I wish I could say that I have always been an emotionally expressive person. But that isn’t true. It wasn’t until I became a dad myself that it hit me how differently we raise our kids. I have both sons and daughters and while my daughters have no issues sharing their feelings, my sons struggle to do the same.

As they grew up, I realized I had to make some changes because I didn’t want them to think that repressing emotions was healthy. I didn’t want my sons to fall into teen depression and other mental health issues because they felt unable to open up and share what they were going through. I wasn’t going to let a stereotype rob me and my sons of our psychological health and the chance to create fulfilling relationships.

This took a lot of deep reflection on my part. Though difficult at first, I took steps to get comfortable with my own feelings, express more emotion and also encourage my family to do the same.

Teaching Emotional Intelligence To My Sons

Here are some of the steps I took to help my sons recognize, express and manage their emotions:

Setting an example worth emulating.

The best way to help my sons open up was to let them see me being comfortable expressing my own emotions. So I started talking about how I felt and admitted to being worried, tired, or happy and joyful, etc. whenever different situations came up. This allowed my boys to feel comfortable talking about their own feelings as well. It was especially important for them to see me being calm and respectful instead of angry and aggressive when dealing with problems.

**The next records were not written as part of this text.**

Calculated properties

When AlAs2CsS5 (P1) is calculated with HSE, the calculated minimum direct energy gap is 3.22 eV and the calculated band gap in the presence of spin-orbit coupling is 2.81 eV.

We ran HSE on AgBi2NbO10Te2 (P-1) and found that its calculated minimum direct energy gap is 3.81 eV, its calculated band gap in the presence of spin-orbit coupling is 3.30 eV, its density is 6.96 g/cc and its decomposition energy ΔEd (compound minus competing phases) is 70 meV atom⁻¹.

When LiO8Pa2Ta (P-42m) is calculated with r²SCAN, the calculated minimum direct energy gap is 3.17 eV.

When As9S7 (P1) is calculated with HSE, the calculated minimum direct energy gap is 2.44 eV.

When AlBaLaO5Sr (Ima2) is calculated with HSE, the calculated minimum direct energy gap is 5.57 eV, the density is 5.81 g/cc and the decomposition energy ΔEd (compound minus competing phases) is -8 meV atom⁻¹.

When tungsten dioxide (WO2) (P6_3/mmc) is calculated with HSE06+D3, the calculated minimum direct energy gap is 2.38 eV, the calculated band gap in the presence of spin-orbit coupling is 1.64 eV, the density is 10.84 g/cc and the decomposition energy ΔEd (compound minus competing phases) is 46 meV atom⁻¹. Experimentally, WO2 (P21/c) has a density of 11.05 g/cm³.

We ran HSE on O19Sc2Zr8 (P-4m2) and found that its calculated minimum direct energy gap is 4.21 eV.

When Rb17CuC18O18N18 (C2) is calculated with HSE, the calculated minimum direct energy gap is 4.92 eV and the calculated band gap in the presence of spin-orbit coupling is 4.88 eV.

We ran HSE on Ba4Bi2O (I4mm) and found that its calculated minimum direct energy gap is 1.11 eV.

We ran HSE on ordered In0.5Ga0.5N (P-4) and found that its calculated minimum direct energy gap is 1.22 eV and its calculated band gap in the presence of spin-orbit coupling is 1.21 eV. In experiments on In0.5Ga0.5N (alloy, wurtzite, P63mc), the band gap is 1.75 eV (film, 295 K, optical absorption).

We ran r²SCAN on S3SnTl4 (P4/ncc) and found that its calculated minimum direct energy gap is 0.78 eV and its calculated band gap in the presence of spin-orbit coupling is 0.59 eV.

When Mg5O17Si3WZn3 (P1) is calculated with HSE, the calculated minimum direct energy gap is 4.86 eV and the calculated band gap in the presence of spin-orbit coupling is 4.73 eV.

When Gd2O6W (P2_12_12_1) is calculated with HSE, the calculated minimum direct energy gap is 4.95 eV.

When Mg24IrN15 (R-3) is calculated with HSEsol, the calculated minimum direct energy gap is 2.23 eV, the calculated band gap in the presence of spin-orbit coupling is 1.96 eV, the density is 3.27 g/cc and the decomposition energy ΔEd (compound minus competing phases) is 111 meV atom⁻¹.

When Sn2SeS (R3m) is calculated with HSE, the calculated minimum direct energy gap is 0.72 eV and the calculated band gap in the presence of spin-orbit coupling is 0.61 eV.

We ran HSE on HfZrN2IBr (Pm) and found that its calculated minimum direct energy gap is 2.78 eV.

We ran HSE on CaO2Rb2 (I-42d) and found that its calculated minimum direct energy gap is 3.94 eV.

We ran HSE on Mg2ThS4 (Pnma) and found that its calculated minimum direct energy gap is 1.84 eV and its calculated band gap in the presence of spin-orbit coupling is 1.83 eV.

When IrSbS (Pca21) is calculated with HSE, the calculated minimum direct energy gap is 2.32 eV and the calculated band gap in the presence of spin-orbit coupling is 1.76 eV.

We ran HSE on B3AsP2 (P3m1) and found that its calculated minimum direct energy gap is 3.26 eV and its calculated band gap in the presence of spin-orbit coupling is 1.47 eV.

When Al2CaO6Th (R32) is calculated with HSE, the calculated minimum direct energy gap is 6.68 eV and the calculated band gap in the presence of spin-orbit coupling is 6.54 eV.

When ordered In0.5Al0.5P (P-4m2) is calculated with HSE, the calculated minimum direct energy gap is 2.48 eV, the density is 3.69 g/cc and the decomposition energy ΔEd (compound minus competing phases) is 16 meV atom⁻¹. Measurements on In0.5Al0.5P (alloy, F-43m) find a smallest direct gap of 2.69 eV (film, 5 K).

We ran HSE on ErNaO4Si (Pnma) (remark: 4f levels left out) and found that its calculated minimum direct energy gap is 6.22 eV.

When AsCs9Te3 (Pm-3m) is calculated with HSE, the calculated minimum direct energy gap is 1.25 eV and the calculated band gap in the presence of spin-orbit coupling is 1.21 eV.

We ran HSE on CuNbO6W (R3) and found that its calculated minimum direct energy gap is 2.30 eV, its density is 6.70 g/cc and its decomposition energy ΔEd (compound minus competing phases) is 68 meV atom⁻¹.

We ran HSE on O5TaV (Pnma) and found that its calculated minimum direct energy gap is 3.58 eV.

We ran r2SCAN+rVV10 on Pt2Se3Tl (P-3m1) and found that its calculated minimum direct energy gap is 0.62 eV.

We ran HSE on O6WZn3 (Pa-3) and found that its calculated minimum direct energy gap is 4.16 eV and its calculated band gap in the presence of spin-orbit coupling is 4.06 eV.

We ran r2SCAN+rVV10 on ordered In0.25Al0.75S (P2/m) and found that its calculated minimum direct energy gap is 2.04 eV.

When ordered CdTe0.25Se0.25S0.5 (I-42m) is calculated with r2SCAN+rVV10, the calculated minimum direct energy gap is 1.09 eV.

We ran HSE on BaO9Si4 (C2/m) and found that its calculated minimum direct energy gap is 6.76 eV and its calculated band gap in the presence of spin-orbit coupling is 6.66 eV.

When CaAl2As2 (P63/mmc) is calculated with HSE, the calculated minimum direct energy gap is 1.83 eV and the calculated band gap in the presence of spin-orbit coupling is 0.78 eV.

Encouraging them to express themselves.

Additionally, I made sure that my sons knew that they were free to express themselves at home. This was their safe place where they could explore and discover the full range of their emotions without shame or judgment. They could cry or express fear without being told to toughen up and they were also free to share happiness and joy with the family.

Listening to them.

Most boys and men avoid revealing their feelings because they fear no one will listen or understand. When my sons talked to me about what they felt or experienced, I learned to give them my full attention. I listened without interrupting with solutions or advice or changing the topic even though sometimes I didn’t agree with them and other times it was hard for me to hear what they shared.

Helping them deal with negative emotions.

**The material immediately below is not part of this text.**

Calculated properties

Q: What does DFT-PBEsol give for tetragonal P₂RhRuSr (I-4m2)?
A: The c33 is 93.96 GPa, the c44 is 26.46 GPa, the intraband plasma frequency ω_p (isotropic average) is 3.765 eV, the intraband plasma frequency ω_p (E ∥ ab) is 4.016 eV, the Drude plasma energy ħω_p along the c axis is 3.206 eV and the ⟨ρλ⟩ (orientational average) is 18.49 10⁻¹⁶ Ω m².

It was also important to teach my sons how to manage negative emotions in healthy ways. Men don’t really like admitting that we need assistance but I taught my boys that asking for help wasn’t a show of weakness. I also encouraged them to find healthy ways of venting their anger and coping with the stress that life throws their way. They could either talk to someone they trust, do some exercise, play a sport or even keep a journal if that’s what it took to release those negative emotions.

I believe that by helping my sons understand their emotions, express them clearly and respectfully as well as find healthy ways to manage them, I am setting them up to lead fulfilling lives as men.